• Aim of the exercise:
From the data below, repeat exactly the lines from the line with "0.0469 Å² |" to the line with "C_Q -69 MHz |", both included.
-------------------------
Calculated properties

We ran r²SCAN on rhombohedral CaTl<sub>2</sub>MoWO<sub>8</sub> in R3m, #160 and found that its hole mass (harmonic mean over directions) is 1.232 m_e. We ran r²SCAN on rhombohedral Ba<sub>3</sub>Be<sub>3</sub>As<sub>2</sub>PH<sub>3</sub> in R3, #146 (+1.6% biaxial strain in the (10-10) plane) (remark: doubtful: two programs disagree under PBEsol) and found that its hole mass (harmonic mean over directions) is 0.824 m_e. We ran HSE06+D3 on C2H8N2 in P21/c (at 3 GPa) (remark: doubtful) and found that its hole mass (harmonic mean over directions) is 1.047 m_e. We ran rev-vdW-DF2 on monoclinic GeIBr<sub>2</sub> in C2/m, #12 and found that its hole mass (harmonic mean over directions) is 2.416 m_e. When orthorhombic Cs<sub>3</sub>NbO<sub>4</sub> in Imm2, #44 is calculated with mBJ (remark: doubtful), the hole mass (harmonic mean over directions) is 7.321 m_e. We ran HLE17 on orthorhombic C<sub>8</sub>O<sub>4</sub>S<sub>2</sub> in Pnnm, #58 (remark: doubtful) and found that its hole mass (harmonic mean over directions) is 1.884 m_e. We ran r²SCAN on monoclinic PbSi<sub>4</sub>C<sub>5</sub> in Cm, #8 and found that its hole mass (harmonic mean over directions) is 0.609 m_e. We ran vdW-DF2 on orthorhombic SnBrI in Pnma, #62 (remark: doubtful) and found that its hole mass (harmonic mean over directions) is 0.970 m_e. We ran r2SCAN+rVV10 on rhombohedral Sr<sub>2</sub>SnI<sub>6</sub> in R-3m, #166 and found that its hole mass (harmonic mean over directions) is 1.909 m_e. We ran rev-vdW-DF2 on rhombohedral Ge<sub>2</sub>S<sub>3</sub>H<sub>2</sub> in R-3, #148 (-0.75% biaxial strain in the (0001) plane) (remark: doubtful: two programs disagree under rev-vdW-DF2) and found that its hole mass (harmonic mean over directions) is 6.748 m_e. When monoclinic C<sub>14</sub>H<sub>8</sub>S<sub>2</sub> in P2<sub>1</sub>/c, #14 (at 2 GPa) is calculated with SCC-DFTB+LJ (tight binding), the hole mass (harmonic mean over directions) is 4.451 m_e. We ran vdW-DF-cx on Sc4SSe3Te2 in R3m and found that its hole mass (harmonic mean over directions) is 0.410 m_e. We ran PBEsol on monoclinic Sr<sub>3</sub>V<sub>2</sub>O<sub>8</sub> in C2, #5 (remark: doubtful) and found that its hole mass (harmonic mean over directions) is 2.038 m_e. We ran r²SCAN on monoclinic HfAsO<sub>4</sub>F in C2/m, #12 (remark: doubtful) and found that its hole mass (harmonic mean over directions) is 4.032 m_e. When tetragonal HgPb<sub>4</sub>S<sub>3</sub>Se<sub>2</sub> in I4/mmm, #139 is calculated with LAK, the hole mass (harmonic mean over directions) is 0.477 m_e. We ran TASK on rhombohedral YBO<sub>3</sub> in R-3c, #167 and found that its hole mass (harmonic mean over directions) is 1.774 m_e and its median energy of the optical transitions is 12.75 eV. We ran MS0 on cinnabar (HgS) in P3221 (+4.5% shear strain between [1-100] and [11-20]) and found that its hole mass (harmonic mean over directions) is 1.032 m_e. We ran r²SCAN on rhombohedral Rb<sub>2</sub>CaSe<sub>2</sub>O<sub>8</sub> in R-3m, #166 (-2.25% biaxial strain in the (0001) plane, other dimensions held) (remark: doubtful) and found that its hole mass (harmonic mean over directions) is 3.371 m_e. When trigonal BaSbAsO<sub>6</sub> in P312, #149 is calculated with HSE06 (remark: doubtful), the hole mass (harmonic mean over directions) is 2.817 m_e. When rhombohedral Cd<sub>6</sub>S<sub>5</sub>Te in R3, #146 (-0.5% uniaxial strain along [1-100]) is calculated with EV93, the hole mass (harmonic mean over directions) is 0.521 m_e. We ran r²SCAN on orthorhombic LaYO<sub>3</sub> in Imma, #74 (-2% biaxial strain in the (100) plane) (remark: doubtful) and found that its hole mass (harmonic mean over directions) is 1.170 m_e. When tetragonal ordered In<sub>0.25</sub>Al<sub>0.75</sub>P in P-4m2, #115 is calculated with r²SCAN, the hole mass (harmonic mean over directions) is 0.342 m_e. We ran PBEsol on trigonal HfMo<sub>2</sub>S<sub>8</sub> in P-3m1, #164 (remark: doubtful) and found that its hole mass (harmonic mean over directions) is 0.794 m_e. When monoclinic C<sub>7</sub>H<sub>5</sub>P in Pc, #7 (+1% uniaxial strain along [010], other dimensions held) is calculated with r²SCAN (remark: doubtful: the cell may not be fully relaxed), the hole mass (harmonic mean over directions) is 3.089 m_e. We ran r²SCAN on K2SiAsP in Ima2 and found that its hole mass (harmonic mean over directions) is 0.931 m_e. We ran SCAN on orthorhombic BiMoN<sub>3</sub> in Ama2, #40 (+1% uniaxial strain along [100]) and found that its hole mass (harmonic mean over directions) is 0.457 m_e. When orthorhombic ordered Sn<sub>0.2</sub>Ge<sub>0.2</sub>Si<sub>0.6</sub> in Imm2, #44 is calculated with r²SCAN, the hole mass (harmonic mean over directions) is 0.154 m_e. When monoclinic Sc<sub>5</sub>InN<sub>6</sub> in P2/m, #10 is calculated with PBEsol, the hole mass (harmonic mean over directions) is 0.418 m_e. We ran PBEsol on 36H-SiC in P3m1 (+2.25% shear strain between [0001] and [11-20]) (remark: doubtful: the result may have an error that comes from the set-up or the analysis) and found that its hole mass (harmonic mean over directions) is 1.149 m_e. Experiment gives unstrained SiC (6H, P63mc) a hole mass of 1 m_e. When cubic ZnTiF<sub>6</sub> in Fm-3m, #225 is calculated with PBEsol (remark: doubtful), the hole mass (harmonic mean over directions) is 1.196 m_e. We ran optB86b-vdW on monoclinic C<sub>2</sub>H<sub>3</sub>InClN in P2<sub>1</sub>/m, #11 (at 0.5 GPa) and found that its hole mass (harmonic mean over directions) is 0.114 m_e. We ran LDA (VWN) on tetragonal Bi<sub>2</sub>O<sub>2</sub>Se in I4/mmm, #139 (+2.25% shear strain between [001] and [100]) (remark: doubtful) and found that its hole mass (harmonic mean over directions) is 0.469 m_e. In the lab, unstrained Bi2O2Se (I4/mmm) shows a hole mass of 2.41 m_e (single crystal, longitudinal, ARPES).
Simulation summary

| Crystal | Symmetry | Case | Functional | Remark | Result |
|---|---|---|---|---|---|
| α-SnO | P4/nmm, no. 129 | P dopant on a Sn site (PSn) | HSE | - | nearest-neighbor P-O distance (charge state +1) 1.63 Å; phosphorus displacement from the lattice site in the +1 charge state 0.60 Å |
| amorphous SiO₂ surface bearing 4.1 OH groups per nm² | - | reaction O-H* + ZrCp(NMe2)3 → O-Zr(NMe2)3* + CpH (ZrCp(NMe2)3 = (cyclopentadienyl)tris(dimethylamido)zirconium), 1.45 nm² supercell | r2SCAN+rVV10 | not checked against measurements; includes a surface proton's move; one patch of a glass that a learned potential made; the slab has a lower form | energy of the adsorbed products relative to the separated reactants -1.06 eV; ΔE_rxn (separated reactants → separated products) -0.65 eV; desorption energy of the gaseous by-product 0.41 eV |
| a free-standing (110) film of 8 cation layers cut from polar orthorhombic (Pca21) ZrO2 | - | polar axis c, with 1 H2O taken up on each face per 37 Å² cell | PBEsol on r2SCAN+rVV10 geometries | not checked against measurements | energy above the monoclinic bulk (space group P21/c), with H₂O referenced to the free molecule at 0 K 254.6 meV per cation; relative energy of the parent bulk polymorph, referenced to bulk monoclinic P21/c 52.3 meV per cation |
| pair of neutral B and C atoms in vacuum | - | lowest-energy electronic solution found, classical scattering integral over the repulsive part of the pair potential, energy as ECM | scalar-relativistic ωB97M-V | not checked against measurements | transport cross section at 100 eV 1.05 Å²; transport cross section at 300 eV 0.450 Å²; transport cross section at 1000 eV 0.156 Å²; transport cross section at 3000 eV 0.0469 Å² |
| TaB₂ | P6/mmm, no. 191 | migration of the H interstitial | r²SCAN | not checked against measurements; the real crystal is probably full of vacancies, unlike this ideal one | migration barrier for 3D diffusion without ZPE correction 1.17 eV; 3D migration energy barrier Em with zero-point correction 1.16 eV |
| wurtzite GaN with Mg on 6.25% of the cation sites and Mo on 2.08% of the cation sites | - | stress-free, one quasi-random Ga44Mg3MoN48 cell | DFT-LDA | not checked against measurements | lattice parameter a 3.170 Å; lattice parameter c 5.149 Å |
| amorphous In-Ga-Zn oxide (In:Ga:Zn = 2:1:1) | - | In atom (bonded to 6 O at 2.15 to 2.23 Å), defect-free, quenched sample 1 | r2SCAN with semicore states | such values missed their lab check, which had only other elements; a learned potential made the glass; the sign means little, as η is near 1 | ¹¹⁵In quadrupolar coupling constant C_Q -69 MHz |
| (110)Si/SiO₂ structure | - | O atom (bonded to 2 Si at 1.59 to 1.72 Å with an angle of 130°; 2.3 Å from the defect's centre; 1.2 Å into the amorphous SiO2 from the interface) at interstitial H (charge -1; 0.1 Å into the Si from the interface) in a stack | r2SCAN ΔSCF on HSE06 geometries | atoms' shifts narrowly missed their lab check; one small model of the interface | EB(O 1s, with defect) − EB(O 1s, same atom without defect) -1.28 eV |
| amorphous In-Ga-Zn oxide (In:Ga:Zn = 4:2:3) | - | O atom (bonded to 3 In and 1 Zn; 2.14 Å from the defect) at interstitial H (charge -1; as a hydroxyl; nearest metals Zn at 2.3 Å, Zn at 2.3 Å, Zn at 2.5 Å, In at 2.7 Å and In at 3.1 Å) | LAK on r2SCAN geometries | such values missed their lab check; a learned potential made the glass; it may ionize in a larger cell; metals trap two of the electrons, and in HSE06 such forms are almost never as stable as charge +1 | ¹⁷O QCC (C_Q) 2.12 MHz |
| 2H-WS2 | P63/mmc | Re on W's site | HSE | - | E_ZPL (hole capture, initial charge 0) 1.03 eV; lattice reorganization energy λ (h⁺ capture, initial q = 0) 0.26 eV; average phonon energy for hole capture in charge state 0 21 meV; lower bound on the Huang–Rhys factor S for hole capture in charge state 0 12.4; classical energy barrier for hole capture by multiphonon emission at charge 0 0.58 eV; emission peak energy for radiative hole capture in charge state 0 0.77 eV |
| bare Ru(0001) | - | surface Ru atom (bonded to 9 Ru, and to 2 C of the adsorbate; level with the adsorbate-free surface's top heavy atom; one of 2 alike) beside intact adsorbed pyridine, coverage 0.99 per nm² | RPBE ΔSCF on r2SCAN+rVV10 geometries | its lab check passed, but had no case like this | Fermi-referenced Ru 3d5/2 XPS binding energy calibrated to a single measured peak 279.75 eV; binding energy offset of the ruthenium 3d5/2 photoemission peak from the substrate's own peak -0.24 eV |
| the reactant complex of the gas-phase abstraction Ru(acac)2(CO)2 + H → Ru(CH3C(O)CHC(CH2)O)(acac)(CO)2 + H2 | - | doublet; acac: acetylacetonate | ωB97X-D3(BJ) | - | C–H distance (bond broken in the reaction) 1.10 Å; MBO(C–H) for the bond broken during the reaction 0.96; interatomic distance for the H-H bond made in the reaction 3.52 Å; MBO(H–H) for the bond made in the reaction 0.00 |
| SiHF₃ adsorbed on Ru/Si-terminated CsCl-type RuSi(110) | - | - | detailed balance with unit sticking on optB88-vdW//rev-vdW-DF2 | the same calculation in rev-vdW-DF2 missed its lab check on binding energies; a pose with a barely broken bond is lower; some starts fell apart, so it may be short-lived | log10 of the desorption rate constant in s⁻¹ at 200 °C 12.8; log10 of the desorption rate constant in s⁻¹ at 300 °C 13.1; log10 of the desorption rate constant in s⁻¹ at 400 °C 13.2 |
| β-Si₃N₄(0001) substrate with reactive-site densities of 6.0 NH₂/nm² and 6.0 NH/nm² | - | reaction N-H* + SiHCl3 → N-SiHCl2* + HCl (first ligand exchange), 1.50 nm² surface cell | transition-state theory on rev-vdW-DF2//r2SCAN+rVV10 | r2SCAN+rVV10 missed its lab check on barriers; a lower path may exist | log₁₀ of the rate of crossing the barrier from the gas, per free site, in s⁻¹, at p = 1 Torr and T = 100 °C 3.5; log₁₀ of the rate of crossing the barrier from the gas, per free site, in s⁻¹, at p = 1 Torr and T = 200 °C 2.8; log₁₀ of the rate of crossing the barrier from the gas, per free site, in s⁻¹, at p = 1 Torr and T = 300 °C 2.5; log₁₀ of the rate of crossing the barrier from the gas, per free site, in s⁻¹, at p = 1 Torr and T = 400 °C 2.2 |
| the reaction CHCHCHCHCHCH* → CHCHCHCHCHC* + H* on Co(0001) | - | - | harmonic transition-state theory on optB88-vdW//rev-vdW-DF2 | the same calculation in rev-vdW-DF2 missed its lab check on barriers | 200 °C forward rate constant, log10(k/s⁻¹) 9.1; 300 °C forward rate constant, log10(k/s⁻¹) 9.8; 400 °C forward rate constant, log10(k/s⁻¹) 10.4; lg(k_rev/s⁻¹) at 300 °C, site-normalised, unit coverages 9.0 |
| TiSi₂ | Fddd, no. 70 | isolated 2.98 nm thick (001) slab, a < b < c, 14 atomic layers thick | PBEsol on rescaled r2SCAN geometries | - | density of states at the Fermi level 0.389 states/(eV atom) |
-------------------------
• Your response:
| pair of neutral B and C atoms in vacuum | - | lowest-energy electronic solution found, classical scattering integral over the repulsive part of the pair potential, energy as ECM | scalar-relativistic ωB97M-V | not checked against measurements | transport cross section at 100 eV 1.05 Å²; transport cross section at 300 eV 0.450 Å²; transport cross section at 1000 eV 0.156 Å²; transport cross section at 3000 eV 0.0469 Å² |
| TaB₂ | P6/mmm, no. 191 | migration of the H interstitial | r²SCAN | not checked against measurements; the real crystal is probably full of vacancies, unlike this ideal one | migration barrier for 3D diffusion without ZPE correction 1.17 eV; 3D migration energy barrier Em with zero-point correction 1.16 eV |
| wurtzite GaN with Mg on 6.25% of the cation sites and Mo on 2.08% of the cation sites | - | stress-free, one quasi-random Ga44Mg3MoN48 cell | DFT-LDA | not checked against measurements | lattice parameter a 3.170 Å; lattice parameter c 5.149 Å |
| amorphous In-Ga-Zn oxide (In:Ga:Zn = 2:1:1) | - | In atom (bonded to 6 O at 2.15 to 2.23 Å), defect-free, quenched sample 1 | r2SCAN with semicore states | such values missed their lab check, which had only other elements; a learned potential made the glass; the sign means little, as η is near 1 | ¹¹⁵In quadrupolar coupling constant C_Q -69 MHz |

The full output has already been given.